Optimal Stone Merge

You are given (n) piles of stones, where the (i)-th pile has (a_i) stones. Initially, you choose a starting pile. Then, repeatedly, you merge the current pile with one of its adjacent piles (either the one immediately to the left or the one immediately to the right). Merging two piles with (x) and (y) stones costs (x+y) units of effort and creates a new pile consisting of (x+y) stones. Once a merge is performed, the new pile takes the place of the two merged piles. Your task is to determine, for a given range ([l, r]), the minimum total effort required to merge all (n) piles into one if you choose each pile with index in ([l, r]) as the initial starting pile.

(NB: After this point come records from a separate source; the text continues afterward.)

DFT results

r²SCAN ΔSCF gives interstitial Ta in 4H-SiC in P63mc (4H polytype, charge +3, atom: Ta with 6 C at 1.93 to 2.64 Å and 5 Si at 2.27 to 2.50 Å, part of the defect) (remark: such values missed their lab check, which had only other elements; the frozen core may make Ta's shifts 10 to 20% too large) a core-level Ta 4f binding-energy shift (relative to Ta on Si's site at charge +1) of -0.43 eV, an initial-state part of the Ta 4f shift (relative to Ta on Si's site at charge +1) of -0.30 eV and a final-state (screening) part of the Ta 4f shift (relative to Ta on Si's site at charge +1) of -0.13 eV. HISS predicts that near-interface H interstitial in the m-HfO2(001)/a-SiO2 stack (0.5 Å into the amorphous SiO2 from interface 2, bonded to 1 O at charge +1, bonded to 2 Hf at charge -1) (remark: one site in one model; shallow levels aren't counted) has a stable charge with the Fermi level at the VBM of monoclinic HfO2 of 1 e and a stable charge with the Fermi level at the CBM of monoclinic HfO2 of -1 e.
With optPBE-vdW, we obtain for monoclinic Hf3 S4 Zr5 (Cm) a formation energy from the elements of -1.13 eV/atom.
With SOGGA, we obtain for triclinic As1 F4 (P1) (P = 6 GPa) a calculated E$_g$ of 4.19 eV.
Calculations on tetragonal N1 Na1 Se1 Sr2 (P4/mmm) with r2SCAN yield a V/N of 24.1 Å³ per atom.
With PET-OMAD-S (machine-learned potential), we obtain for GaAlS2Se (Cm) (+1% biaxial strain in the (100) plane, other dimensions held) a wavenumber of the lowest-lying optical phonon at the Brillouin zone centre (negative if imaginary) of 77.98 1/cm.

Note: The merge operations must be performed in such a way that at every step, you merge the current (merged) pile with one of its immediate neighbors. The order in which you decide to merge (i.e. whether to extend to the left or to the right at each step) will affect the total cost. It is guaranteed that all (a_i) are random.

inputFormat

The input begins with a line containing two integers (n) and (q), denoting the number of stone piles and the number of queries, respectively.

The second line contains (n) integers (a_1, a_2, \ldots, a_n) representing the number of stones in each pile.

Each of the next (q) lines contains two integers (l) and (r). For each query, you need to consider each pile with index in ([l, r]) as the starting pile.

outputFormat

For each query, output (r-l+1) integers separated by a space. The (i)-th number (with (1 \le i \le r-l+1)) represents the minimum total effort required to merge all (n) stone piles into one when the initial chosen pile is the ((l+i-1))-th pile.

sample

3 2
1 2 3
1 3
2 2

8 9 11
9